Things were going smoothly for Amanda Dunlap the first year and a half after she bought a house in Northeast Baltimore. Then, she got a shocking bill in the mail.
For the bill covering November 2020, the city charged her $33 for water use at the property, which she rents out. It was $66 for the next month. Come February, the bill for the last month shot up to $61,338 — with no explanation.
“I don’t have that type of money,” said Dunlap, 30, a nurse at Johns Hopkins Bayview.
It took eight months to get answers. While the city’s Department of Public Works conducted an investigation into the claims of astronomical water consumption, her bill continued to pile up, with Dunlap on the hook for thousands more dollars each month. The August bill brought the total to $85,325.
Baltimore Public Works spokesman James Bentley II said the department finally determined there was a water “equipment failure” at Dunlap’s property and “the meter was reporting in error.”
The department replaced her meter Wednesday, the day after it received questions from a Baltimore Sun reporter. Dunlap found out about the meter being replaced from the reporter, receiving confirmation from a customer service agent a day later.
“We will monitor usage on the account for the next 2 weeks to ensure the new equipment is reading and reporting properly,” Bentley said in an email. “After that point, we will work with the customer to ensure her bill is adjusted to reflect an accurate amount due.”
Dunlap’s case is the latest black eye for Baltimore City and Baltimore County’s shared water billing system, which faced scrutiny following a report from the city and county inspectors general. The report found 22,000 water meters were broken, many producing readings of zero water consumption, resulting in customers not being charged. This comes after the city awarded an $83.5 million contract to Itron Inc. in 2013 to overhaul the meter system.
Dunlap isn’t the first person to be hit with an outsized bill.
Residents complained about rapidly rising water bills in 1978 before the city’s Board of Estimates. Others told the City Council in 2009 of dramatically disparate water bills.
In 2012, the city had to refund $4.2 million to 38,000 households that were overcharged. Baltimore officials touted the new system instituted in 2016, saying it would cut down on human error, only for residents to complain of surging bills.
Then, in 2018, hundreds of customers were charged more than $50,000 each for water, with officials blaming a software upgrade.
The Department of Public Works strives for “100% accuracy in our water billing system,” Bentley said in an emailed statement last week.
“When issues arise, we are committed to working with our customers to remedy the problem,” he said. “We will continue to work to ensure all customers can have confidence in the water bill they receive.”

Task instructions => List every amount written with a dollar sign in the article on Baltimore water bills, in order of appearance.

Source material =>
Q: What does ML-r²SCAN give for H5 Ni1 Rb3 (No. 18)?
A: The hole effective mass m_h* is 23.4 m0.

Task: estimate the ML-r²SCAN result for ordered Ba2Te2.5Se2.5Ru (No. 2).
Answer: hole effective mass m_h* 1.96 m0

Task: estimate the ML-r²SCAN result for KV2SbO8 (C2/m).
Answer: hole effective mass m_h* 3.09 m0

Q: What does ML-r²SCAN give for Mo1 Na1 O6 Sb1 (No. 163)?
A: The hole effective mass m_h* is 5.4 m0.

Task: estimate the ML-r2SCAN+rVV10 result for Br1 Cs1 F8 Si1 Tl4 (No. 146).
Answer: hole effective mass m_h* 3.12 m0

Q: What does ML-r2SCAN+rVV10 give for Cs4CdSb2 (R-3m)?
A: The hole effective mass m_h* is 1.64 m0.

Task: estimate the ML-r²SCAN result for strontium yttrium niobate (Sr2YNbO6) (No. 4).
Answer: hole effective mass m_h* 5.8 m0

Task: estimate the ML-r2SCAN+rVV10 result for H8 La2 N4 S14 Si12 (No. 15).
Answer: hole effective mass m_h* 5.3 m0

Q: What does ML-r2SCAN+U give for Bi1 Co1 Ga1 Hf2 O8 (No. 194)?
A: The hole effective mass m_h* is 5.4 m0.

Q: What does ML-r²SCAN give for C4H12N6O3 (No. 2)?
A: The hole effective mass m_h* is 9.0 m0.

Q: What does ML-r2SCAN+U give for Cu4 O6 Po1 Zn1 (No. 5)?
A: The hole effective mass m_h* is 3.7 m0.

Task: estimate the ML-r²SCAN result for C8H9F8N4NiSb (P4/nmm).
Answer: hole effective mass m_h* 4.4 m0

Task: estimate the ML-r²SCAN result for Ac1 O7 Si1 Y1 Zr1 (No. 227).
Answer: hole effective mass m_h* 1.65 m0

Task: estimate the ML-r2SCAN+U result for Cr1 F7 V1 (No. 74).
Answer: hole effective mass m_h* 11.4 m0

Task: estimate the ML-r2SCAN+rVV10 result for Bi2 Fr3 Gd1 O6 (No. 164).
Answer: hole effective mass m_h* 2.09 m0

Task: estimate the ML-r²SCAN result for As2 In1 K1 O7 (No. 2).
Answer: hole effective mass m_h* 8.2 m0

Task: estimate the ML-r²SCAN result for Al2 Cu1 H1 O4 (No. 14).
Answer: hole effective mass m_h* 5.1 m0

Task: estimate the ML-r2SCAN+rVV10 result for H2 Pd1 Se8 (No. 61).
Answer: hole effective mass m_h* 1.57 m0

Q: What does ML-r²SCAN give for Ag1 Dy1 O1 Se1 (No. 14)?
A: The hole effective mass m_h* is 0.81 m0.

Q: What does ML-r2SCAN+rVV10 give for ordered Li0.75Rb0.25Cl (No. 65)?
A: The hole effective mass m_h* is 1.94 m0.

Q: What does ML-r2SCAN+rVV10, without spin-orbit coupling, averaged at 300 K, over all directions give for Au1 I2 Rb3 (No. 164)?
A: The average hole effective mass is 3.3 m0.

Q: What does ML-r2SCAN+rVV10 give for F4 O6 S3 Se1 (No. 44)?
A: The hole effective mass m_h* is 6.9 m0.

Task: estimate the ML-r2SCAN+rVV10 result for C14H15FN4O4 (No. 2).
Answer: hole effective mass m_h* 11.5 m0

Q: What does ML-r2SCAN+rVV10 give for Rb3 S1 Se2 (No. 189)?
A: The hole effective mass m_h* is 2.63 m0.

Response to the task => $33, $66, $61,338, $85,325, $83.5 million, $4.2 million, $50,000